◆ **EXTRACT PROVIDED**:
----------

Under a white and incredibly strong light, I shot tens of photos of a formation of a Southern Bloc’s Front. As bodies played football in rubber boots, it poured down. Afterwards, Maicol showed me a photo, protected by a plastic frame, like a keychain. In the picture, he was carrying his rifle alongside two other guerrillas, who were already dead.

Maicol had a scorpion tattoo in his left wrist. Further up, he had a five-pointed star, another star, and, on the other side, the word Laura, his mother’s name. Instead of being a guerrilla fighter, he would have liked to be a professional football player. He said he was a fan of América and Barcelona, but things went a different way, even if dreams last forever – he said. My biggest wish [right now] is that this is the end of the war… that’s my wish.

Then they killed Maicol. On September 12, 2017, they killed Maicol. Seven bullets. His body was left in the middle of the county road until some peasants walked by. When they did, the white motorcycle and its riders were long gone.

----------

◆ **WHAT THE EXERCISE ASKS**:
Using the text about Maicol, answer these questions.
1. What protected the photo that Maicol showed?
2. What tattoo did Maicol have in his left wrist?
3. On what date was Maicol killed?

----------

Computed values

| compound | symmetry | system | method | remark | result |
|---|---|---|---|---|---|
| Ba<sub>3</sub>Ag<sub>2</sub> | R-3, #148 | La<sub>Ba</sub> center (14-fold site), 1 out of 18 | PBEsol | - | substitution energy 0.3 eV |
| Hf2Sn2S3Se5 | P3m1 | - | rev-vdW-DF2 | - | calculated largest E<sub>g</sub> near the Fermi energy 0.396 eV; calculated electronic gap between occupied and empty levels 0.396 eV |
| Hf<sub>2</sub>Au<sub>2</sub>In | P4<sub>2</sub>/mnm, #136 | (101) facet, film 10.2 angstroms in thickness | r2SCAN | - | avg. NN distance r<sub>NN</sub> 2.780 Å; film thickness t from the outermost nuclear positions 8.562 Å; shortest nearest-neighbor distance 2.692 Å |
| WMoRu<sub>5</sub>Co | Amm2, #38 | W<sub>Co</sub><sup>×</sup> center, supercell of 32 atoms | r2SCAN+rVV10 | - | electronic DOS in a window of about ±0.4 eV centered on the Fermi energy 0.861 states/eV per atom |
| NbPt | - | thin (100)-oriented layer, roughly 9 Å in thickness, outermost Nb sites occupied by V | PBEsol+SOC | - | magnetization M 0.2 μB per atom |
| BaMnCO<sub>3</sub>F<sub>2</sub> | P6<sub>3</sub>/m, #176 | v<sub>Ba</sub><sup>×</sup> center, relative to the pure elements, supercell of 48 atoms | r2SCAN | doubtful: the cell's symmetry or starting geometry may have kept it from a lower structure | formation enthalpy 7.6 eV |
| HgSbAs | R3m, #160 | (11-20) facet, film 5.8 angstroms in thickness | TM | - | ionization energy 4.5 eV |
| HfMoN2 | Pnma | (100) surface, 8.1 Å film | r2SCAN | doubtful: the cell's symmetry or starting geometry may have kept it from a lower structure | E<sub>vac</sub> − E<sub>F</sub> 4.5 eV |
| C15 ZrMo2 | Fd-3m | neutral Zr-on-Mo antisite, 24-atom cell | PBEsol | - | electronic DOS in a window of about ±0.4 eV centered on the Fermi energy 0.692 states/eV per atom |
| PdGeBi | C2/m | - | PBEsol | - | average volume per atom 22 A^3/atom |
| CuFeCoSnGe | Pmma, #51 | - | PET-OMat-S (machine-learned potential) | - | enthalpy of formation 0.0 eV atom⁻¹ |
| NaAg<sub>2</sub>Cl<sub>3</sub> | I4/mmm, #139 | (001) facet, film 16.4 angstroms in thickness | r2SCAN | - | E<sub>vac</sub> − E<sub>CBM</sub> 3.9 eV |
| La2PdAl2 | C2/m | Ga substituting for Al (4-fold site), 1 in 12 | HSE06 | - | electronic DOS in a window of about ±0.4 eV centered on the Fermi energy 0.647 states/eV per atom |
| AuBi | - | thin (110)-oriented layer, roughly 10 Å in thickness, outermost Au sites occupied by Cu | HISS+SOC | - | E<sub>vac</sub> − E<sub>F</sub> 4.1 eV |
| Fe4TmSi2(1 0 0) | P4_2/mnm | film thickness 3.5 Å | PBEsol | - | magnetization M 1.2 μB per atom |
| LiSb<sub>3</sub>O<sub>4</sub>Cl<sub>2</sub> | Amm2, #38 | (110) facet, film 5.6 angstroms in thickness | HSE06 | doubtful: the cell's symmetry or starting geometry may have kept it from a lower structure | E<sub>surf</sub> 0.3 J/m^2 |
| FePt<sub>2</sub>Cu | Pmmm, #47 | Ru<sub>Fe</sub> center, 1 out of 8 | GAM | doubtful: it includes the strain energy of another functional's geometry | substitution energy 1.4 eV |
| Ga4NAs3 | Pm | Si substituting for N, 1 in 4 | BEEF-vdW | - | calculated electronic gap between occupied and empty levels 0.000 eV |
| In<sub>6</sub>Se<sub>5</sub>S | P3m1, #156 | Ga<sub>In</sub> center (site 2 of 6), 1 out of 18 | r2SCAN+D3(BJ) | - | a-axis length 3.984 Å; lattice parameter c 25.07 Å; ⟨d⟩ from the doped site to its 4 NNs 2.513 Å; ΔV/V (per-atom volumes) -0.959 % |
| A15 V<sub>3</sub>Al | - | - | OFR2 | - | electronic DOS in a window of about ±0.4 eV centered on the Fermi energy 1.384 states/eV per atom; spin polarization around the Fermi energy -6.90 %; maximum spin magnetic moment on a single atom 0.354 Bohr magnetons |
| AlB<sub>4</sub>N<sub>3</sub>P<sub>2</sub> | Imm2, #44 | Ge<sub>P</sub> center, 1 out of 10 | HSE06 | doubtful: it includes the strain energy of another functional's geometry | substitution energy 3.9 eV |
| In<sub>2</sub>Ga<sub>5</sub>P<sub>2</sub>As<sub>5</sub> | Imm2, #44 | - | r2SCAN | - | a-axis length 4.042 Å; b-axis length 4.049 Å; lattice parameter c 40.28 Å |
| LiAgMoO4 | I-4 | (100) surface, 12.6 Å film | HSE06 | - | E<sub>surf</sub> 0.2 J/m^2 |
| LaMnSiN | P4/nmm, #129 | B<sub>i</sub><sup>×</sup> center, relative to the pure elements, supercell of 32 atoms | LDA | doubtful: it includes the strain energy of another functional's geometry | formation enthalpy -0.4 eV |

----------

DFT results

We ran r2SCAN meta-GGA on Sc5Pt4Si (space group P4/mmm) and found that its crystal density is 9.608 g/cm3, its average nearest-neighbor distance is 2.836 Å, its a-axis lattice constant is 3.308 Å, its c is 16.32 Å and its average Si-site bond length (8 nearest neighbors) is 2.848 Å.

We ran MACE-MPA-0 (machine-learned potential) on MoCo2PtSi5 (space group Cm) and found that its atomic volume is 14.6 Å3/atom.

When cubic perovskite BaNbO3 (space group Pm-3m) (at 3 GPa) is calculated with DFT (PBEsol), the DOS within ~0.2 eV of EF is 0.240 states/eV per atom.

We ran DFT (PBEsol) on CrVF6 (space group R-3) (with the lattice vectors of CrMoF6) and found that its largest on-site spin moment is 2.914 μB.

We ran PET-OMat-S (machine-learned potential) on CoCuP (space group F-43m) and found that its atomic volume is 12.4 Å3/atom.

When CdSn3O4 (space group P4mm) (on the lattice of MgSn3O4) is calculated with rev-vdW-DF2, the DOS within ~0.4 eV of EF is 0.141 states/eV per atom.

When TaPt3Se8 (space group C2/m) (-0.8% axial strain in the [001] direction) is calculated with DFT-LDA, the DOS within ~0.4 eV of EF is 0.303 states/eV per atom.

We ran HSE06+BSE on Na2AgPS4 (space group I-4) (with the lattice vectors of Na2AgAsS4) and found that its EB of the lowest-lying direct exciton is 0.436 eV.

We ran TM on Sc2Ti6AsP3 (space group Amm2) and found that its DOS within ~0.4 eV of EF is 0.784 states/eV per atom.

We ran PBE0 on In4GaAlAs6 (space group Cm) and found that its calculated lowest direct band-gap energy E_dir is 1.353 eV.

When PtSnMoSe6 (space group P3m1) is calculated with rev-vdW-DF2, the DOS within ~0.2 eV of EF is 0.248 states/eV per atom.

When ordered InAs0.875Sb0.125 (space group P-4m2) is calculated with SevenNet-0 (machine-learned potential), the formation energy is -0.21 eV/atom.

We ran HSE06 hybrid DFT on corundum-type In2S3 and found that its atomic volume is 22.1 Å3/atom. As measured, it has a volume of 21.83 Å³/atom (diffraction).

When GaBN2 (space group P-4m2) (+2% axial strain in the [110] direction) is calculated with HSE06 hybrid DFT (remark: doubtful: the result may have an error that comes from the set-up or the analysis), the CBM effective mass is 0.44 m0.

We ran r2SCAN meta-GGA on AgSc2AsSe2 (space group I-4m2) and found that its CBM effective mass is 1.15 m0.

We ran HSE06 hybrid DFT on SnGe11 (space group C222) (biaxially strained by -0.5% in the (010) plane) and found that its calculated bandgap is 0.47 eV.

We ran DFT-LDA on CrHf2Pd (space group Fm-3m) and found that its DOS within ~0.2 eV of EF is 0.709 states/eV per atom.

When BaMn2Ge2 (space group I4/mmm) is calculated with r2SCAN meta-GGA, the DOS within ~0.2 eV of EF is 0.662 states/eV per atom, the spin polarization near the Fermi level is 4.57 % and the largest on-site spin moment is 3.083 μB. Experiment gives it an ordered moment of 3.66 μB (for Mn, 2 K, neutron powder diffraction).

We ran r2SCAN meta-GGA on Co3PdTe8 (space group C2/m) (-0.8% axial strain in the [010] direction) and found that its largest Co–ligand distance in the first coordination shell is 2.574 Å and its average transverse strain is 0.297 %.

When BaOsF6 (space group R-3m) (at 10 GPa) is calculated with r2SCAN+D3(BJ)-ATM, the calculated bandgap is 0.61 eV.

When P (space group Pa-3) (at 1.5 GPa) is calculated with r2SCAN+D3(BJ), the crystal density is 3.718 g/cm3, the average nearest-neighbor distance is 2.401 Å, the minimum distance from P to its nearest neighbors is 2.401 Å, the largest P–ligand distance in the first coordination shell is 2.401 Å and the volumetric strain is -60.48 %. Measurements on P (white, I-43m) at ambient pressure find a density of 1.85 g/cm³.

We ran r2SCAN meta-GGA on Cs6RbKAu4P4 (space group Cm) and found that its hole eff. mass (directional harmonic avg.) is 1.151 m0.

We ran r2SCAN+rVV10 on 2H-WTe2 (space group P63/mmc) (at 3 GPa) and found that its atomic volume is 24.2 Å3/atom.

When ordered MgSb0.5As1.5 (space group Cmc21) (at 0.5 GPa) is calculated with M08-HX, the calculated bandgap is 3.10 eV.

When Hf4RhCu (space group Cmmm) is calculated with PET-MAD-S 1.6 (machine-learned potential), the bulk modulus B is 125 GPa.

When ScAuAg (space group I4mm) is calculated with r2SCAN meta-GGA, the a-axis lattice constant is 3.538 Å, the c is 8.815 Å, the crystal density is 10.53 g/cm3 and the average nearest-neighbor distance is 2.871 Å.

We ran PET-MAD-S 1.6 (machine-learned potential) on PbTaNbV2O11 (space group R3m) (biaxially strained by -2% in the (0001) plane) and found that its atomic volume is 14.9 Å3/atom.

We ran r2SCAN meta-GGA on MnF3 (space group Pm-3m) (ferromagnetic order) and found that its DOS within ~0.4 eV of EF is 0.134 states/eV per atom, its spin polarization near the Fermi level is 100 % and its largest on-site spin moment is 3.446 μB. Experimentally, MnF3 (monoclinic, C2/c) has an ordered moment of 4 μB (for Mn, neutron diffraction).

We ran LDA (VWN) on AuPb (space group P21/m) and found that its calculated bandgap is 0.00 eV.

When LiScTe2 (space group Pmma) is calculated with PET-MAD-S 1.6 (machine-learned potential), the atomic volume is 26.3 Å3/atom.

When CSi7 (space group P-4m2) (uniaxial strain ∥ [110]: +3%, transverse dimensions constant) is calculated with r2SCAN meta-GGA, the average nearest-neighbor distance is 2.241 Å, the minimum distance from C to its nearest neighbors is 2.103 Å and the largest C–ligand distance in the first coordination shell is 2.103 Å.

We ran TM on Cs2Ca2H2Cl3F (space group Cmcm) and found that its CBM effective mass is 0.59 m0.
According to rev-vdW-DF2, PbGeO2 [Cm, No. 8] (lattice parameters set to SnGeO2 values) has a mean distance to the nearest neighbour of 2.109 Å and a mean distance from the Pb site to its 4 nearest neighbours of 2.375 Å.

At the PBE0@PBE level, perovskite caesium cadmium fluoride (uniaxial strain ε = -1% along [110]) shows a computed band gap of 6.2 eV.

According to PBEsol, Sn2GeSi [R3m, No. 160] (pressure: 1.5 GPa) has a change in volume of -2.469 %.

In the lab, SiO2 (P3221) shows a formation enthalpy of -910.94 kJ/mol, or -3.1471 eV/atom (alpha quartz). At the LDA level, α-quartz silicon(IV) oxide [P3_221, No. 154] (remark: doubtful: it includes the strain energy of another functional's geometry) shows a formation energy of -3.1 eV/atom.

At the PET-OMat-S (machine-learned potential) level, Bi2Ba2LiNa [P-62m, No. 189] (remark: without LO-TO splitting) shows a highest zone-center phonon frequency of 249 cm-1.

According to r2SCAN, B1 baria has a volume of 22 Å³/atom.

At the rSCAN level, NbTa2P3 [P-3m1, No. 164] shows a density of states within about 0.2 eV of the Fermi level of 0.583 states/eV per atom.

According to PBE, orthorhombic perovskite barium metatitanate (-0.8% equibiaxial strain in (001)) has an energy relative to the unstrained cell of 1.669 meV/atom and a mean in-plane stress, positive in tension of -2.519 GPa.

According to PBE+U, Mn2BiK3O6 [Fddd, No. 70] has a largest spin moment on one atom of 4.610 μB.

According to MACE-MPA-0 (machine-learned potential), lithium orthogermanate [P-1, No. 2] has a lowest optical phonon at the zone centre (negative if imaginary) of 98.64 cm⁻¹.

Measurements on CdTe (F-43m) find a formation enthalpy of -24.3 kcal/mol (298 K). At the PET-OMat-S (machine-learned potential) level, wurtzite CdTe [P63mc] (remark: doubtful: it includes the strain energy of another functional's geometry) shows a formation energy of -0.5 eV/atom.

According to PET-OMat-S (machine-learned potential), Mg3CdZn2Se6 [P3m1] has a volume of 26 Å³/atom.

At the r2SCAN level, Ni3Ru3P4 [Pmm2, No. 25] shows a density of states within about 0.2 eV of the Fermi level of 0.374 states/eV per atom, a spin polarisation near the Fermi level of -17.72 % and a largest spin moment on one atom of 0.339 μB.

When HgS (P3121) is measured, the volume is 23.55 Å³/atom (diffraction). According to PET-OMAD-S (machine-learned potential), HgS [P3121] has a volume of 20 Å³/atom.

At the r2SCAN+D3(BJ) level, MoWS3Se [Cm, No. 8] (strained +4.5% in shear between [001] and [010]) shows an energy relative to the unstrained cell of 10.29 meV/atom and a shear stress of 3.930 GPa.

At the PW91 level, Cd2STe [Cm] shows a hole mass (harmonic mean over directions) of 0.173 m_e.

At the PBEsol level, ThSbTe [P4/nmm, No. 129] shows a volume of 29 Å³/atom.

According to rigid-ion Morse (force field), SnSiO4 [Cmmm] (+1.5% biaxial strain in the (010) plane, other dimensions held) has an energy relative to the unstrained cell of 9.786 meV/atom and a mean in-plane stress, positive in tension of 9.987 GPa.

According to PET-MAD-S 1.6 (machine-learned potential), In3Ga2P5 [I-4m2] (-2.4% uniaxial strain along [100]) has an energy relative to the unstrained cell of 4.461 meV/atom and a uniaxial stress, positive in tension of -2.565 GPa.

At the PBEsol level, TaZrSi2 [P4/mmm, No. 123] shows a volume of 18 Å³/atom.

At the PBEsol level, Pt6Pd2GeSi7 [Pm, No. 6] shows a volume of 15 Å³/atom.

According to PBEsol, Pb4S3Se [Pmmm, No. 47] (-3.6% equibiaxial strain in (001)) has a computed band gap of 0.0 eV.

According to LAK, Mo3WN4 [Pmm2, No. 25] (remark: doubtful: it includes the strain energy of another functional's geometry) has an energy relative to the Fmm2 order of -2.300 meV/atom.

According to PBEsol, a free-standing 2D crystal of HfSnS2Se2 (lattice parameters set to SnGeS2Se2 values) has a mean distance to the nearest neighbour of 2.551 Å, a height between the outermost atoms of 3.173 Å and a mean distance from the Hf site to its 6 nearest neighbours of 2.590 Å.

----------

◆ **YOUR RESPONSE**:
1. A plastic frame, like a keychain.
2. A scorpion.
3. September 12, 2017.